Northern Natural Gas Co. v. Superior Court

Decision Date17 December 1976
Citation134 Cal.Rptr. 850,64 Cal.App.3d 983
CourtCalifornia Court of Appeals
PartiesNORTHERN NATURAL GAS COMPANY OF OMAHA, NEBRASKA, a corporation, and Northern Propane Gas Company of Minneapolis, Minnesota, a corporation, Petitioners, v. SUPERIOR COURT of the State of California, IN AND FOR the COUNTY OF FRESNO, Respondent. Ned S. VAN DUYNE, Real Party in Interest. Civ. 3176.
OPINION

LORING, * Associate Justice.

Northern Natural Gas Company of Omaha, Nebraska, a Delaware corporation ('Natural Gas') and Northern Propane Gas Company of Minneapolis, Minnesota, a Delaware corporation ('Propane Gas') were sued as defendants in respondent court in an action filed by Ned S. Van Duyne, ('Van Duyne'), real party in interest. Natural Gas and Propane Gas filed motions to quash service of summons on the ground that they were foreign corporations not engaged directly or indirectly in business in the State of California and not otherwise subject to the jurisdiction of California. The motions were opposed by Van Duyne and were denied by respondent court. Natural Gas and Propane Gas sought relief through mandamus. We granted an order to show cause.

We conclude that respondent court correctly denied the motion of Propane Gas to quash service of summons, but erroneously denied the motion of Natural Gas to quash service of summons.
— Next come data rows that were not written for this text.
First-principles data

[DD-r2SCAN] β-Si3N4, N vacancy paired with Al replacing Si, in its lowest form at each charge (remark: not checked against measurements): charge-state transition level (2+/0) referenced to the VBM = 1.45 eV, pressure coefficient of the energy separation from the VBM up to the (+2/0) level = -30 meV/GPa, d[EC − ε(+2/0)]/dP = 44 meV/GPa
[DFT (r2SCAN)] monoclinic HfO2, O vacancy paired with In replacing Hf, on the O site with 3 Hf neighbours at a mean 2.08 Å, net spin 1 μB at charge 0 and 0 μB at charge -1 (remark: one charge is never the lowest (negative U); this method missed its lab check): charge-state transition level (0/-) referenced to the VBM = 2.54 eV, charge-state transition level (0/-) under the CBM = 2.05 eV
[DD-r2SCAN] hexagonal GaN, Ga vacancy paired with Mn replacing Ga, net spin 3 μB at charge -2 and 4 μB at charge -3: charge-state transition level (2-/3-) referenced to the VBM = 2.45 eV, charge-state transition level (2-/3-) under the CBM = 1.24 eV
[DFT (r2SCAN)] C (space group Fd-3m), Ag on C's site, in its lowest form at each charge (remark: the spin is unsure): charge-state transition level (0/-) referenced to the VBM = 2.91 eV, pressure coefficient of the energy separation from the VBM up to the (0/-1) level = 3 meV/GPa, d[EC − ε(0/-1)]/dP = 2 meV/GPa
[HSE06 + a hydrogenic model with r2SCAN's band mass] cuprite (Cu2O), Si replacing Cu (remark: spin-orbit coupling matters here, and is left out): charge-state transition level (+/0) referenced to the VBM = 1.88 eV, charge-state transition level (+/0) under the CBM = 0.15 eV
[rev-vdW-DF2] S_Pt in free-standing monolayer 1T-PtS2 (remark: such values missed their lab check): charge-state transition level (2+/+) referenced to the VBM = -0.83 eV, charge-state transition level (2+/+) under the CBM = 2.59 eV, CTL (+2/+1) w.r.t. vacuum = -7.39 eV, charge-state transition level (+/0) referenced to the VBM = 0.30 eV, charge-state transition level (+/0) under the CBM = 1.46 eV, CTL (+1/0) w.r.t. vacuum = -6.26 eV
[DD-r2SCAN] hexagonal La2O3 (space group P-3m1), Ti replacing La, in its lowest form at each charge (remark: not checked against measurements): charge-state transition level (2+/+) referenced to the VBM = 1.10 eV, pressure coefficient of the energy separation from the VBM up to the (+2/+1) level = -15 meV/GPa, d[EC − ε(+2/+1)]/dP = 18 meV/GPa
[hybrid DFT (HSE06)] a vacancy of Sn in free-standing monolayer 1T-SnS2 (remark: the same atoms are lower as another defect; one charge is never the lowest in HSE06 (negative U); such values missed their lab check): charge-state transition level (2+/+) referenced to the VBM = 0.73 eV, charge-state transition level (2+/+) under the CBM = 1.79 eV, CTL (+2/+1) w.r.t. vacuum = -6.71 eV, charge-state transition level (+/0) referenced to the VBM = 0.63 eV, charge-state transition level (+/0) under the CBM = 1.89 eV, CTL (+1/0) w.r.t. vacuum = -6.81 eV
[DD-RSH-CAM] tetragonal BaTiO3 (space group P4mm), In on Ba's site (remark: the perfect host is probably unstable at 0 K; this method missed its lab check): charge-state transition level (+/0) referenced to the VBM = 3.03 eV, charge-state transition level (+/0) under the CBM = 1.33 eV, charge-state transition level (0/-) referenced to the VBM = 3.33 eV, charge-state transition level (0/-) under the CBM = 1.02 eV
[hybrid DFT (HSE06)] wurtzite ZnO (space group P63mc), Al on Zn's site next to a vacancy of Zn, in its lowest form at each charge (remark: its two charges lie on unlike sites or axes; not checked against measurements): charge-state transition level (+/0) referenced to the VBM = 0.43 eV, pressure coefficient of the energy separation from the VBM up to the (+1/0) level = -18 meV/GPa, d[EC − ε(+1/0)]/dP = 34 meV/GPa
[r2SCAN with HSE06 band edges + a polaron self-interaction correction] cubic Y2O3 (space group Ia-3), Zn replacing Y, on the 24d site with 6 O neighbours at a mean 2.28 Å (remark: the host's gap may be too narrow; the carriers probably lie mostly on the host's atoms; this method missed its lab check): charge-state transition level (0/-) referenced to the VBM = 1.43 eV, charge-state transition level (0/-) under the CBM = 4.23 eV
[r2SCAN+rVV10] an adatom of C on free-standing monolayer 2H-MoTe2 (remark: the same atoms are lower as another defect; such values missed their lab check): charge-state transition level (0/2-) referenced to the VBM = 1.71 eV, charge-state transition level (0/2-) under the CBM = -0.53 eV, CTL (0/-2) w.r.t. vacuum = -3.37 eV
[DD-r2SCAN] β-Ga2O3 (space group C2/m), Mn on Ga's site, on the Ga site with 6 O neighbours at a mean 2.00 Å, net spin 4 μB at charge 0 and 5 μB at charge -1: charge-state transition level (0/-) referenced to the VBM = 3.84 eV, charge-state transition level (0/-) under the CBM = 1.70 eV
[r2SCAN+rVV10 with HSE06 band edges] In3AlAs4 (space group P-43m), Fe replacing In, an ordered alloy (remark: spin-orbit coupling matters here, and is left out; less sure for a partly filled d or f shell; this method missed its lab check): charge-state transition level (0/-) referenced to the VBM = 0.80 eV, charge-state transition level (0/-) under the CBM = 0.23 eV
[DFT (r2SCAN)] oxygen interstitial defect in amorphous In-Ga-Zn oxide of metal composition In:Ga:Zn = 1:1:2, at a site where it rests at charge 0 as a peroxide ion, with O bonded to Ga at 1.89 Å, Ga at 1.97 Å, and O bonded to Zn at 2.10 Å, In at 2.14 Å (remark: a learned potential made the glass; not checked against measurements, and a related check on crystals missed; one site in one model; includes a lasting rearrangement of the glass): charge-state transition level (0/2-) referenced to the VBM = 0.48 eV
[HISS] α-Al2O3 (space group R-3c), Fe replacing Al, net spin 4 μB at charge +1 and 5 μB at charge 0, in a metastable form at charge +1 (remark: this method missed its lab check): charge-state transition level (+/0) referenced to the VBM = 1.15 eV, charge-state transition level (+/0) under the CBM = 8.29 eV
[hybrid DFT (HSE06)] 4H-SiC (space group P63mc), Er replacing C, on the 2a site with 4 Si neighbours at a mean 1.89 Å (remark: a charge may not be stable; an unsure finite-size correction; the host's gap may be too narrow; not checked against measurements; 4f levels left out): charge-state transition level (5+/4+) referenced to the VBM = 0.01 eV, charge-state transition level (5+/4+) under the CBM = 3.13 eV
[r2SCAN+rVV10 with spin–orbit coupling] Bi_Se in free-standing puckered monolayer SnSe (remark: such values missed their lab check): charge-state transition level (+/0) referenced to the VBM = 0.22 eV, charge-state transition level (+/0) under the CBM = 1.08 eV, CTL (+1/0) w.r.t. vacuum = -4.42 eV, charge-state transition level (0/-) referenced to the VBM = 0.58 eV, charge-state transition level (0/-) under the CBM = 0.72 eV, CTL (0/-1) w.r.t. vacuum = -4.07 eV
[DFT (r2SCAN)] additional ruthenium atom in an amorphous SiOCN matrix containing 11% hydrogen, mean over cells' lowest sites (remark: not checked against measurements; the glass is a bond-switching model; inside a band): charge-state transition level (3+/2+) referenced to the VBM = -0.78 eV
[DFT (r2SCAN)] single N-for-O substitution in an amorphous oxide with cation composition In:Ga:Zn = 1:1:4, at an O site originally bonded to Zn at 1.91 Å, Zn at 1.95 Å, Zn at 1.96 Å, In at 2.18 Å (remark: a learned potential made the glass; not checked against measurements, and a related check on crystals missed; one site in one model; in a larger cell the conduction band may take its electrons): charge-state transition level (+/-) referenced to the VBM = 0.64 eV
[hybrid DFT (HSE06)] ZrO2 (space group Pca21), Si replacing Zr (remark: the host's gap may be too narrow): charge-state transition level (0/2-) referenced to the VBM = 4.90 eV, charge-state transition level (0/2-) under the CBM = 0.63 eV
[r2SCAN with HSE06 band edges] hafnon (HfSiO4), Ru in an interstitial position (remark: a lower state may be missing; less sure for a partly filled d or f shell; the carriers may be the host's own; a charge may not be stable; the host's gap may be too narrow): charge-state transition level (2-/4-) referenced to the VBM = 6.61 eV, charge-state transition level (2-/4-) under the CBM = 0.63 eV
[r2SCAN with HSE06 band edges] LiNbO3-type LiTaO3, C in an interstitial position (remark: a lower state may be missing; the host's gap is unsure): charge-state transition level (4+/2+) referenced to the VBM = 3.55 eV, charge-state transition level (4+/2+) under the CBM = 1.88 eV, charge-state transition level (2+/0) referenced to the VBM = 3.83 eV, charge-state transition level (2+/0) under the CBM = 1.61 eV, charge-state transition level (0/-) referenced to the VBM = 4.11 eV, charge-state transition level (0/-) under the CBM = 1.33 eV
[hybrid DFT (HSE06)] Si2ON2 (space group Cmc21), Mg in an interstitial position (remark: a lower state may be missing; the carriers may be the host's own; the host's gap may be too narrow; this method missed its lab check): charge-state transition level (2+/0) referenced to the VBM = 4.31 eV, charge-state transition level (2+/0) under the CBM = 2.29 eV
[hybrid DFT (HSE06)] Si-I, N in an interstitial position (remark: a lower state may be missing; this method missed its lab check): charge-state transition level (+/0) referenced to the VBM = 0.50 eV, charge-state transition level (+/0) under the CBM = 0.64 eV, charge-state transition level (0/-) referenced to the VBM = 0.84 eV, charge-state transition level (0/-) under the CBM = 0.30 eV [expt.: Si (Fd-3m): defect level below the conduction band 0.142 eV (for N, donor, ion implanted at 625 C, possibly interstitial N)]
[DFT (r2SCAN)] oxygen interstitial in a-InGaZnO4, at a site where it rests at charge 0 as a peroxide ion, with O bonded to Ga at 1.91 Å, In at 2.13 Å, and O bonded to In at 2.19 Å, In at 2.33 Å (remark: a learned potential made the glass; not checked against measurements, and a related check on crystals missed; one site in one model; includes a lasting rearrangement of the glass): charge-state transition level (0/2-) referenced to the VBM = 0.62 eV
[dielectric-dependent range-separated hybrid r2SCAN] substitutional Sn on the Ga site in freestanding GaSe monolayer (remark: such values missed their lab check): charge-state transition level (+/0) referenced to the VBM = 2.26 eV, charge-state transition level (+/0) under the CBM = 1.48 eV, CTL (+1/0) w.r.t. vacuum = -4.53 eV, charge-state transition level (0/-) referenced to the VBM = 2.80 eV, charge-state transition level (0/-) under the CBM = 0.94 eV, CTL (0/-1) w.r.t. vacuum = -4.00 eV
[r2SCAN+rVV10 with spin–orbit coupling] Au on W's site in free-standing monolayer 2H-WSe2 (remark: its spin or shape changed in this method; such values missed their lab check): charge-state transition level (+/0) referenced to the VBM = 0.10 eV, charge-state transition level (+/0) under the CBM = 1.31 eV, CTL (+1/0) w.r.t. vacuum = -4.99 eV
[rev-vdW-DF2] OH group replacing one S atom in a suspended 1T-HfS2 monolayer (remark: depends on the cell's size; such values missed their lab check): charge-state transition level (0/-) referenced to the VBM = 1.54 eV, charge-state transition level (0/-) under the CBM = -0.32 eV, CTL (0/-1) w.r.t. vacuum = -4.98 eV
[G0W0 from r2SCAN + r2SCAN relaxation energies] B-Ta2O5, Pt in an interstitial position (remark: a lower state may be missing; spin-orbit coupling matters here, and is left out; less sure for a partly filled d or f shell; the host's gap is unsure; not converged with the cell's size; not checked against measurements): charge-state transition level (2+/0) referenced to the VBM = 2.75 eV
[DD-r2SCAN] wurtzite AlN (space group P63mc), Ru on Al's site, in its lowest form at each charge (remark: not checked against measurements): charge-state transition level (+/0) referenced to the VBM = 3.17 eV, pressure coefficient of the energy separation from the VBM up to the (+1/0) level = 7 meV/GPa, d[EC − ε(+1/0)]/dP = 36 meV/GPa
[hybrid DFT (HSE06)] B-Nb2O5, B in an interstitial position (remark: a lower state may be missing; the host's gap is unsure; this method missed its lab check): charge-state transition level (3+/2+) referenced to the VBM = 3.42 eV, charge-state transition level (3+/2+) under the CBM = 0.75 eV, charge-state transition level (2+/+) referenced to the VBM = 3.80 eV, charge-state transition level (2+/+) under the CBM = 0.37 eV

A peremptory writ will be issued accordingly.

The affidavits in connection with the motion before respondent court disclosed the following facts with reference to petitioners Natural Gas and Propane Gas:

FACTS ABOUT NATURAL GAS COMPANY

F. Vincent Roach, vice president and general counsel of Natural Gas Co. made an affidavit filed in respondent court in which he stated that Natural Gas Company is a Delaware corporation with offices in Omaha, Nebraska. It transacts business in certain midwestern and southwestern states, the business consisting of the operation of a 19,990 mile natural gas pipeline system in twelve states (excluding California), for the distribution of natural gas to 74 utility customers in 1,094 communities with a population of 5.9 million. These communities are located in eleven states in the upper midwest. Natural Gas Company's retail distribution system sells natural gas to residential, commercial, industrial and agricultural customers in eight states (excluding California). The affidavit alleges that the corporation is not qualified to do business in the State of California 1 and does not engage in business activities, maintain an office or offices, maintain books and records, own real property, own tangible personal property, manufacture products, perform services, make sales of goods, maintain a stock of goods, have full or part time salesmen or sales agents offering its products for sale, or conduct activities as a member of a partnership, joint venture or limited partnership, in the State of California.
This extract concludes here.